What they came up with was the so-called Impact Farm – though it’s much more fun to describe it as a flatpack farm. That’s because it’s built using an assembly-kit of ready-made components that arrive in a saved-from-scrap shipping container. Put them together and you’ve got a two-story vertical hydroponic (or soil-free) farm, which certainly beats a Billy bookcase.
Designed to be self-sufficient in water, heat and electricity, the farm requires a footprint of just 430 sq ft – though once the shipping container has been unpacked and the farm installed, the production area stretches to 538 sq ft. Crops include greens, herbs and fruiting plants.
Human Habitat was born when childhood friends Kjaer and Markussen discovered they shared a similar goal. “We wanted to reconnect people to food by giving them a green space that brings nature back into our cities,” says Kjaer. As a student of development economics at Roskilde University, Kjaer had become interested in “small-scale solutions to the most fundamental of problems – providing food”. Markussen, meanwhile, had trained as a carpenter and worked on ambitious projects such Upcycle House, which was constructed using recycled and upcycled building materials.
Pockmarked with food deserts
The pair subsequently spent a couple of years exploring other models of urban farm, such as GrowUp in London and Edenworks in New York City. And the US is their target market, not only in terms of scale, but also because many American cities are pockmarked by empty, underused space, food deserts, and endemic underemployment, says Kjaer – urban farms are a potential solution to all such problems. Creating new jobs and skilling people up are particularly important facets of the urban farm, he adds.
In terms of production capacity, Kjaer and Markussen envisage two models. For independent businesses looking to sell herbs and micro-greens to restaurants and markets, the farm could produce nearly 3 tonnes per year. A larger, community-driven project – for example, one seeking to produce vegetables, leafy greens and fruit for distribution to schools, kindergartens and nursing homes – could expect to produce up to just over 6 tonnes per year.
The primary aim is to be able to unpack the farm quickly. It should take 10 days to install, and has been designed with ease of taking apart and relocation in mind. But there are other considerations too, such as designing it so that materials can be replaced. “If in five years there’s a better material that comes onto the market, we can replace it,” says Markussen.
And, in keeping with the farm’s Scandinavian origin, looks matter too. “It has to be aesthetically pleasing,” says Markussen. You see, it may boast innovative technology and food production methods but what makes the Impact Farm stand out is its sustainable architecture and Danish design.

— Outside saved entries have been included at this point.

Relaxed structures: Sc2InGaN4

In Sc2InGaN4, every In atom was replaced by Al or Y. Each began in the structure of Sc2InGaN4, and the atoms and the lattice relaxed within its symmetry.

Sc2InGaN4 (C2/m), relaxed in vdW-DF3-opt2 (Quantum ESPRESSO):
{"group": "C2/m", "cell": {"a": 10.318, "b": 3.195, "c": 5.551, "beta": 100.26}, "sites": [["Ga", "2d", 0, 0.5, 0.5], ["In", "2a", 0, 0, 0], ["N", "4i", 0.1228, 0, 0.3855], ["N", "4i", 0.13, 0.5, 0.8655], ["Sc", "4i", 0.2495, 0, 0.747]]}

Sc2InGaN4 (C2/m), relaxed in r2SCAN+SOC (our DFT code):
{"group": "C2/m", "cell": {"a": 10.329, "b": 3.187, "c": 5.538, "beta": 100.25}, "sites": [["Ga", "2d", 0, 0.5, 0.5], ["In", "2a", 0, 0, 0], ["N", "4i", 0.1217, 0, 0.3854], ["N", "4i", 0.1288, 0.5, 0.8645], ["Sc", "4i", 0.2489, 0, 0.7465]]}

Sc2InGaN4 (C2/m), relaxed in HSE06 (our DFT code):
{"group": "C2/m", "cell": {"a": 10.309, "b": 3.177, "c": 5.522, "beta": 100.23}, "sites": [["Ga", "2d", 0, 0.5, 0.5], ["In", "2a", 0, 0, 0], ["N", "4i", 0.1218, 0, 0.3852], ["N", "4i", 0.1288, 0.5, 0.8648], ["Sc", "4i", 0.2489, 0, 0.7466]]}

Sc2InGaN4 (C2/m), relaxed in HISS (our DFT code):
{"group": "C2/m", "cell": {"a": 10.269, "b": 3.16, "c": 5.494, "beta": 100.2}, "sites": [["Ga", "2d", 0, 0.5, 0.5], ["In", "2a", 0, 0, 0], ["N", "4i", 0.1212, 0, 0.3848], ["N", "4i", 0.1281, 0.5, 0.8648], ["Sc", "4i", 0.2489, 0, 0.7465]]}

Sc2AlGaN4 (C2/m), relaxed in vdW-DF3-opt2 (Quantum ESPRESSO):
{"group": "C2/m", "cell": {"a": 10.018, "b": 3.083, "c": 5.341, "beta": 100.35}, "sites": [["Al", "2a", 0, 0, 0], ["Ga", "2d", 0, 0.5, 0.5], ["N", "4i", 0.1169, 0.5, 0.8795], ["N", "4i", 0.1194, 0, 0.3652], ["Sc", "4i", 0.2474, 0, 0.7493]]}

Sc2AlGaN4 (C2/m), relaxed in HISS (our DFT code):
{"group": "C2/m", "cell": {"a": 9.969, "b": 3.054, "c": 5.292, "beta": 100.24}, "sites": [["Al", "2a", 0, 0, 0], ["Ga", "2d", 0, 0.5, 0.5], ["N", "4i", 0.1165, 0.5, 0.8778], ["N", "4i", 0.1184, 0, 0.3669], ["Sc", "4i", 0.2485, 0, 0.7498]]}

Sc2YGaN4 (C2/m), relaxed in r2SCAN (our DFT code):
{"group": "C2/m", "cell": {"a": 10.66, "b": 3.21, "c": 5.59, "beta": 98.76}, "sites": [["Ga", "2d", 0, 0.5, 0.5], ["N", "4i", 0.1223, 0, 0.3913], ["N", "4i", 0.1343, 0.5, 0.8728], ["Sc", "4i", 0.2482, 0, 0.7443], ["Y", "2a", 0, 0, 0]]}

Sc2YGaN4 (C2/m), relaxed in vdW-DF3-opt2 (Quantum ESPRESSO):
{"group": "C2/m", "cell": {"a": 10.661, "b": 3.212, "c": 5.574, "beta": 98.53}, "sites": [["Ga", "2d", 0, 0.5, 0.5], ["N", "4i", 0.1234, 0, 0.3905], ["N", "4i", 0.135, 0.5, 0.8756], ["Sc", "4i", 0.2492, 0, 0.7454], ["Y", "2a", 0, 0, 0]]}

Sc2YGaN4 (C2/m), relaxed in r2SCAN+SOC (our DFT code):
{"group": "C2/m", "cell": {"a": 10.66, "b": 3.21, "c": 5.59, "beta": 98.75}, "sites": [["Ga", "2d", 0, 0.5, 0.5], ["N", "4i", 0.1223, 0, 0.3913], ["N", "4i", 0.1343, 0.5, 0.8728], ["Sc", "4i", 0.2482, 0, 0.7443], ["Y", "2a", 0, 0, 0]]}

Sc2YGaN4 (C2/m), relaxed in HSE06 (our DFT code):
{"group": "C2/m", "cell": {"a": 10.63, "b": 3.203, "c": 5.575, "beta": 98.92}, "sites": [["Ga", "2d", 0, 0.5, 0.5], ["N", "4i", 0.1225, 0, 0.3909], ["N", "4i", 0.1338, 0.5, 0.8717], ["Sc", "4i", 0.2478, 0, 0.744], ["Y", "2a", 0, 0, 0]]}

Sc2YGaN4 (C2/m), relaxed in HISS (our DFT code):
{"group": "C2/m", "cell": {"a": 10.593, "b": 3.192, "c": 5.562, "beta": 99.04}, "sites": [["Ga", "2d", 0, 0.5, 0.5], ["N", "4i", 0.1219, 0, 0.3912], ["N", "4i", 0.1334, 0.5, 0.8701], ["Sc", "4i", 0.2475, 0, 0.7434], ["Y", "2a", 0, 0, 0]]}

Sc2YGaN4 (C2/m), held on the lattice of Sc2InGaN4, relaxed in r2SCAN (our DFT code):
{"group": "C2/m", "cell": {"a": 10.33, "b": 3.186, "c": 5.539, "beta": 100.24}, "sites": [["Ga", "2d", 0, 0.5, 0.5], ["N", "4i", 0.1234, 0, 0.3904], ["N", "4i", 0.1327, 0.5, 0.8672], ["Sc", "4i", 0.2484, 0, 0.7426], ["Y", "2a", 0, 0, 0]]}

Sc2YGaN4 (C2/m), held on the lattice of Sc2InGaN4, relaxed in PBEsol (our DFT code):
{"group": "C2/m", "cell": {"a": 10.267, "b": 3.178, "c": 5.522, "beta": 100.28}, "sites": [["Ga", "2d", 0, 0.5, 0.5], ["N", "4i", 0.1242, 0, 0.3899], ["N", "4i", 0.133, 0.5, 0.8687], ["Sc", "4i", 0.249, 0, 0.7431], ["Y", "2a", 0, 0, 0]]}

Sc2YGaN4 (C2/m), held on the lattice of Sc2InGaN4, relaxed in vdW-DF3-opt2 (Quantum ESPRESSO):
{"group": "C2/m", "cell": {"a": 10.318, "b": 3.194, "c": 5.551, "beta": 100.26}, "sites": [["Ga", "2d", 0, 0.5, 0.5], ["N", "4i", 0.1246, 0, 0.3895], ["N", "4i", 0.1332, 0.5, 0.8695], ["Sc", "4i", 0.2487, 0, 0.7431], ["Y", "2a", 0, 0, 0]]}

Sc2YGaN4 (C2/m), held on the lattice of Sc2InGaN4, relaxed in r2SCAN+SOC (our DFT code):
{"group": "C2/m", "cell": {"a": 10.329, "b": 3.187, "c": 5.538, "beta": 100.26}, "sites": [["Ga", "2d", 0, 0.5, 0.5], ["N", "4i", 0.1234, 0, 0.3904], ["N", "4i", 0.1327, 0.5, 0.8672], ["Sc", "4i", 0.2483, 0, 0.7426], ["Y", "2a", 0, 0, 0]]}

Sc2YGaN4 (C2/m), held on the lattice of Sc2InGaN4, relaxed in HSE06 (our DFT code):
{"group": "C2/m", "cell": {"a": 10.309, "b": 3.177, "c": 5.521, "beta": 100.24}, "sites": [["Ga", "2d", 0, 0.5, 0.5], ["N", "4i", 0.1235, 0, 0.39], ["N", "4i", 0.1325, 0.5, 0.867], ["Sc", "4i", 0.2482, 0, 0.7426], ["Y", "2a", 0, 0, 0]]}

Sc2YGaN4 (C2/m), held on the lattice of Sc2InGaN4, relaxed in HISS (our DFT code):
{"group": "C2/m", "cell": {"a": 10.269, "b": 3.16, "c": 5.494, "beta": 100.19}, "sites": [["Ga", "2d", 0, 0.5, 0.5], ["N", "4i", 0.1228, 0, 0.3904], ["N", "4i", 0.1323, 0.5, 0.8659], ["Sc", "4i", 0.2483, 0, 0.7424], ["Y", "2a", 0, 0, 0]]}
Relaxed structures: CdHg2ZnTe4

In CdHg2ZnTe4, every Cd atom was replaced by Mg, Sn or Pb. Each began in the structure of CdHg2ZnTe4, and the atoms and the lattice relaxed within its symmetry.

CdHg2ZnTe4 (P-4m2), relaxed in LDA (our DFT code):
{"group": "P-4m2", "cell": {"a": 4.463, "c": 12.672}, "sites": [["Cd", "1c", 0.5, 0.5, 0.5], ["Hg", "2e", 0, 0, 0.2405], ["Te", "2g", 0, 0.5, 0.1098], ["Te", "2g", 0, 0.5, 0.629], ["Zn", "1b", 0.5, 0.5, 0]]}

For now, Kjaer and Markussen intend to concentrate on the urban model, which is designed to be built in the gaps in the city, such as abandoned parking lots or vacant land between buildings.
Testing terrain
In time, they want to develop a version of the farm which can help address humanitarian crises, especially where people are packed into refugee camps. That model will have more of a “flatpack” design, allowing it to be transported to, and then assembled in, more demanding environments.
Construction of Human Habitat’s first Impact Farm will begin next week on a residential street in Copenhagen’s Nørrebro neighbourhood, a stone’s throw from where Denmark’s most famous storyteller, Hans Christian Andersen, is buried. Kjaer and Markussen will run it as a pilot project, using a hydroponics system. Later models will use aquaponics.
Local interest is running high, they say. I ask who they see buying these farms. “Catering companies, housing cooperatives, schools, municipalities, restaurants, local communities,” says Kjaer. Then he smiles. “We feel a sense of urgency to get this out there.”
Ten days to install does not sound particularly easy.